Here’s the thing – there is no way to magically erase negative reviews of your company just like there is no quick fix to enhance your Google search results. Those companies that purport to be able to do this for a price are not worth paying a cent to.
Social media has given employees a stronger online voice to air their frustrations with an employer, and employers can’t afford to ignore what is said about their companies on Glassdoor.
Why is Glassdoor so important? Think of it as a Yelp for employees. Job candidates of all levels turn to Glassdoor to get a better sense of your company culture and salary ranges. Glassdoor is a public forum encouraging honesty and participation because its reviews are anonymous (reviews can be left by current and former employees). It can be hard for employers to attract high-caliber candidates if it has a low average score due to poor or critical Glassdoor reviews.
In general, people tend to write negative reviews at a much higher frequency than positive ones. Angry employees want to vent their frustrations online, and that should be of concern to employers.
The true key to improving your Glassdoor reviews is to be an exemplary employer that provides ample professional development opportunities for its people and a strong supportive culture, especially right now when so many layoffs, salary cuts and furloughs are occurring. If you have to do layoffs or salary reductions, do them right – meaning with compassion and empathy – and be as transparent as you can.

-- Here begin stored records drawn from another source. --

# ML estimates for known or invented materials (not simulated directly)

[ML-r²SCAN+rVV10] GaGeAsSe (P3m1, no. 156), T/K = 300: isotopically pure lattice thermal conductivity = 19.9 W m-1 K-1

Estimates from a network trained on simulations for real and hypothetical materials (not calculations):

We ran ML-r²SCAN+rVV10 on I41md NbP(001) on P63/mmc Sr(0001), fit 2 and found that its smallest cross-interface atomic separation is 3.09 Å.

When tetragonal NbCoIrGa in I-4m2, #119 is calculated with ML-r2SCAN, the net magnetization is 0.034 Bohr magnetons per atom.

We ran ML-r²SCAN+rVV10 on CuScO2 (11-22) on KDyS2 (10-14) and found that its smallest cross-interface atomic separation is 2.17 Å.

When Ag2SnTe2Se in Cmc21 (at 300 K) is calculated with ML-r2SCAN, the ω at 90% κ_ph accumulation is 77 cm^-1.

We ran ML-r2SCAN on HfV2InNiO10 in C2/c and found that its saturation magnetisation μ_0M_s is 0.051 T.

When monoclinic Y6Mg2PtSe3 in C2/m, #12 is calculated with ML-r2SCAN, the ħω_p (intraband, unscreened) is 2.34 eV.

When rhombohedral ordered Mg0.8Cd0.2S in R-3m, #166 is calculated with ML-r²SCAN+rVV10, the zero-point energy correction is 39.3 meV/atom.

We ran ML-r2SCAN on trigonal Hf4Cr2Tc10Ge6Ru5 in P3m1, #156 and found that its N(E_F) is 0.400 per eV per atom.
# Predictions of a model fitted to DFT

ML-DFT (r2SCAN) gives glassy W₆₀B₂₆Ti₁₄ (remark: a learned potential made the glass; the modulus is about 15% above a fully relaxed glass's) a tensile modulus of 257 GPa.
ML-r2SCAN+rVV10 gives Nb₂O₅-WO₃ glass (44.9 mol% Nb₂O₅, balance WO₃) (remark: a learned potential made the glass) a tensile modulus of 45 GPa.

The other thing you can do is to start a concerted effort for your superstar employees and alumni to write positive Glassdoor reviews to counter balance the negative ones. Don’t put any pressure on them to leave a review, but encourage them to do so. I recommend creating a review schedule to spread out the reviews and ensure you have no more than one posted per week. Make the process as easy as possible for your employees, while also ensuring that they understand why it matters and how their anonymity will be protected.
In order to manage your company page on Glassdoor, you’ll need to create a free employer account. You can do that here.
A free employer account enables you to update basic company information, view analytics on profile visits and join the conversation by responding to reviews. If you don’t already have a company page, you’ll be able to create one once you create your free account.
There is also a paid version which allows you to further build out your page, feature a review of your choosing, and advertise your company and jobs on open competitor profiles. However, you don’t need a paid account to improve your Glassdoor rating.
I hope this helps to clear up the confusion on Glassdoor reviews. The bottom line is that treating your employees with care should guide everything you do because in our interconnected online world, what others say about you is incredibly powerful and can affect your reputation and talent pipeline. No amount of online reputation management is going to convince unhappy employees to sing the praises of your company online.
One of the biggest benefits of having an active Glassdoor page is that you receive consistent, honest feedback from your employees on what’s working and what’s not at your company. That kind of information can help you make necessary changes to address complaints and suggestions, and make you a better employer with a happier workforce.